**EXTRACTED TEXT**
= = = = = = =

Met Showing Films On Holocaust Theme Featured Movies Present Opposing Views
Got time for a free movie? How about two of them?
Art Cinema at The Met, in conjunction with the Gonzaga University Institute for Action Against Hate, is sponsoring the showing of two free Holocaust-themed movies on Wednesday.
“Anne Frank Remembered,” Jon Blair’s Oscar-winning documentary, will be paired with Errol Morris’ “Mr. Death: The Rise and Fall of Fred A. Leutchner Jr.”
“Anne Frank” will screen at 1:15 and 6:30 p.m. “Mr. Death” will screen at 4:20 and 9:05 p.m.
Directed by Jon Blair, “Anne Frank Remembered” won the 1996 Academy Award for Best Documentary Feature. Unlike other Anne Frank studies, which saw the Dutch girl mostly as a symbol of life cut short, Blair’s film presents her as a typical teenager. She is at once intelligent, headstrong, demanding, romantic, sexually curious and so frustrating to deal with at times that her parents - especially her mother - must have been tempted to toss her out the window.

= = = = = = =

**WORK TO COMPLETE**
Using the article on the free Holocaust-themed movies at The Met, what are the answers to these questions?
(a) On which day of the week are the two movies being shown?
(b) At what two times will “Mr. Death” screen?
(c) Which award did “Anne Frank Remembered” win in 1996?

**PROVIDED DATA**
= = = = = = =

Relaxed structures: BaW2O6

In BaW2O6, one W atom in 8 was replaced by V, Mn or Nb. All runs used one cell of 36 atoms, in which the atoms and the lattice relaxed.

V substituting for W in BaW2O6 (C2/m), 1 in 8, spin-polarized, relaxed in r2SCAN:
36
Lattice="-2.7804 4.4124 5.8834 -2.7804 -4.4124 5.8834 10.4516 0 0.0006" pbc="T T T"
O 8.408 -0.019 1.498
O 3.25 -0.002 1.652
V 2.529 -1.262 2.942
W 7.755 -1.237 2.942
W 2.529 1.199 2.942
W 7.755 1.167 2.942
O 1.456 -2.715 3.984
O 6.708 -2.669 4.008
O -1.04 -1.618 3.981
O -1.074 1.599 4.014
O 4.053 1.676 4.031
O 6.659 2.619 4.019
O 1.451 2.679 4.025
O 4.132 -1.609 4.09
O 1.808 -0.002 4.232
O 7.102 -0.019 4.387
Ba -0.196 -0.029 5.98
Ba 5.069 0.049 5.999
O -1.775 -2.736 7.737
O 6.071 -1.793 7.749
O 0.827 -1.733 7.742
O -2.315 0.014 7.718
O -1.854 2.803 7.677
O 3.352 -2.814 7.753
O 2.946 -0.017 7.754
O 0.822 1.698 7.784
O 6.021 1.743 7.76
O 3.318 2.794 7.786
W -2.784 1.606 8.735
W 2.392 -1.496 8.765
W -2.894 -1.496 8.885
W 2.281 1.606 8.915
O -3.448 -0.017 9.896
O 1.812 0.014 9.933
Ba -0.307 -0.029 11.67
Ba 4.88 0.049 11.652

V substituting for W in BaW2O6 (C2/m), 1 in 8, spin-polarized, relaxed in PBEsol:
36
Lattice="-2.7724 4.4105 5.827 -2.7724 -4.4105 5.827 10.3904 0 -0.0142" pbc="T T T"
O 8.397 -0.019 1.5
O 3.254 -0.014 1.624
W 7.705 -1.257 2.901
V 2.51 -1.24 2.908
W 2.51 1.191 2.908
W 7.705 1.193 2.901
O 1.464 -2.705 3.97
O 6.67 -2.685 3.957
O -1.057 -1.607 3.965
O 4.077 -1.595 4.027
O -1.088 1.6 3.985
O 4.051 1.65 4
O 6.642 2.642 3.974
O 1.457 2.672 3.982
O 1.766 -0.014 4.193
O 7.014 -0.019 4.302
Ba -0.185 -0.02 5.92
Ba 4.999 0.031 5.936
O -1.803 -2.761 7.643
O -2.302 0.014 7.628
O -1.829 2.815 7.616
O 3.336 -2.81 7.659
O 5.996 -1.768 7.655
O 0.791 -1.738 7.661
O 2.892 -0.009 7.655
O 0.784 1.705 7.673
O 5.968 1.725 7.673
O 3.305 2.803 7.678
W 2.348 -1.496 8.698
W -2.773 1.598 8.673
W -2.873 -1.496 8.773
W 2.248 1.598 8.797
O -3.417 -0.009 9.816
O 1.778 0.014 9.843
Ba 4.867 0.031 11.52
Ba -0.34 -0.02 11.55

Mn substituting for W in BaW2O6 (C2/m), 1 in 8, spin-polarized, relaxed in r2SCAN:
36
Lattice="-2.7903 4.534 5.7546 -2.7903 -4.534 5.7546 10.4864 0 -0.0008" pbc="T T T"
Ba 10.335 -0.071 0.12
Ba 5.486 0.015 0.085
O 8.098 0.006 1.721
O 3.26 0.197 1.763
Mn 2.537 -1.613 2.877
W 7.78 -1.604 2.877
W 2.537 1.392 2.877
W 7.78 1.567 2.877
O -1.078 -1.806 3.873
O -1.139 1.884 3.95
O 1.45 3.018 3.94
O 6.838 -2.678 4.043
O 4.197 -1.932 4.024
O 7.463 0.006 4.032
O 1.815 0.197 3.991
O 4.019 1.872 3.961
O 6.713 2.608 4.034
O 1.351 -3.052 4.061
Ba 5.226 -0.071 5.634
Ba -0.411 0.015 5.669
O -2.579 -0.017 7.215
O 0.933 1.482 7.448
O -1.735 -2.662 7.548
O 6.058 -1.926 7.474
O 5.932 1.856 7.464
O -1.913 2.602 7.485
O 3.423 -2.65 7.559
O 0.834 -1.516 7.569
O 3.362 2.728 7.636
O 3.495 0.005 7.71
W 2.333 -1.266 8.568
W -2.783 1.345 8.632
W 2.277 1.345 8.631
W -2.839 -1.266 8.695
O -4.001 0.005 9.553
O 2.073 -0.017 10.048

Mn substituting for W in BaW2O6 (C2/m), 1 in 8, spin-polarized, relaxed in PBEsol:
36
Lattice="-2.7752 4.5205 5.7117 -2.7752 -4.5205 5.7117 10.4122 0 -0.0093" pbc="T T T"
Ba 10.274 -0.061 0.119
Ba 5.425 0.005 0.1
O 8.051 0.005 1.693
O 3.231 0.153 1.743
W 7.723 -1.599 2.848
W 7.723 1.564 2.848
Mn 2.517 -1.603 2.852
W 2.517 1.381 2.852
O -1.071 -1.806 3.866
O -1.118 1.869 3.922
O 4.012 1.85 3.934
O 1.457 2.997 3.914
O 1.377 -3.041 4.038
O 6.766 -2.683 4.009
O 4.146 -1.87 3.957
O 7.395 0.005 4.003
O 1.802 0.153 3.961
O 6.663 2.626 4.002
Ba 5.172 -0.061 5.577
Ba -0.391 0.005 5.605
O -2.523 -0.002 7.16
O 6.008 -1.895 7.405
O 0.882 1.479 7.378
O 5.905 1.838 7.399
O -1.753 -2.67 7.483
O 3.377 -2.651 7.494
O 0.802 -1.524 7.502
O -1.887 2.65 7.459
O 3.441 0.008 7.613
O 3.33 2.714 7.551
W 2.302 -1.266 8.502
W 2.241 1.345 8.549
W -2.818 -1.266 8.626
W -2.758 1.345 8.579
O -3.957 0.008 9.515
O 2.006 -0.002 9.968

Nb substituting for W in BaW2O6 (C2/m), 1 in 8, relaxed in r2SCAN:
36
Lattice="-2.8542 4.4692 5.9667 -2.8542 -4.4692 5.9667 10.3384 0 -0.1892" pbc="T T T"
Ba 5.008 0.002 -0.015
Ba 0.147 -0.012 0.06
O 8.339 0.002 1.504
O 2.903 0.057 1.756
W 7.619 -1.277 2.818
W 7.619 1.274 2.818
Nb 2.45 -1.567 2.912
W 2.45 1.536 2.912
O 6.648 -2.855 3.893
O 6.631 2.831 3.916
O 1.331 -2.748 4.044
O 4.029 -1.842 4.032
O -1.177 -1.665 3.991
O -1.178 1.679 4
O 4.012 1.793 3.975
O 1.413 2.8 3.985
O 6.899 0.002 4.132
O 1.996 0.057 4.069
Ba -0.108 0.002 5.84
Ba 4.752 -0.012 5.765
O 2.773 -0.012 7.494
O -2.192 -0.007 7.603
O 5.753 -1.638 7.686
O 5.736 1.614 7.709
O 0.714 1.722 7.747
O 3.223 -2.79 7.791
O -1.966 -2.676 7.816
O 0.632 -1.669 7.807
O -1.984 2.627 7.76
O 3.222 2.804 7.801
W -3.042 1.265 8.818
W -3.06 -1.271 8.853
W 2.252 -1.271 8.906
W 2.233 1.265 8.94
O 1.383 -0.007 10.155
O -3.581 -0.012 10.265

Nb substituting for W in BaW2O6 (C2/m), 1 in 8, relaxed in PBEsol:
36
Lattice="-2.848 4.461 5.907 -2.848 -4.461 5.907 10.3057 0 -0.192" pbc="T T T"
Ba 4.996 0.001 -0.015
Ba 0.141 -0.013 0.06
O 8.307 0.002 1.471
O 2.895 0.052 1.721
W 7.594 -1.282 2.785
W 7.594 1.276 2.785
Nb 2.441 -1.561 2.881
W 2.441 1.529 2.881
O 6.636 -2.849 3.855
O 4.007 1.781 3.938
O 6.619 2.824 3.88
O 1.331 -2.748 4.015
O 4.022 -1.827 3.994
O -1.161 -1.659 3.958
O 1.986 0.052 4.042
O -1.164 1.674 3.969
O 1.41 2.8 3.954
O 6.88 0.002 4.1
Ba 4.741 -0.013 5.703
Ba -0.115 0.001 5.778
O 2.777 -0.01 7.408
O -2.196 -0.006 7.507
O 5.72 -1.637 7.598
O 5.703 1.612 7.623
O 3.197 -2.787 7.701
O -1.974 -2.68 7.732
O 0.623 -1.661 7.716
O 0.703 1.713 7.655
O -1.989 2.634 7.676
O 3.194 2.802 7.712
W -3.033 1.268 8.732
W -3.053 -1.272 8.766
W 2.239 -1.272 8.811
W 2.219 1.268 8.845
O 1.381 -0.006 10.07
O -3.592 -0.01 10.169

= = = = = = =

**TASK RESULT**
(a) Wednesday
(b) 4:20 and 9:05 p.m.
(c) The Academy Award for Best Documentary Feature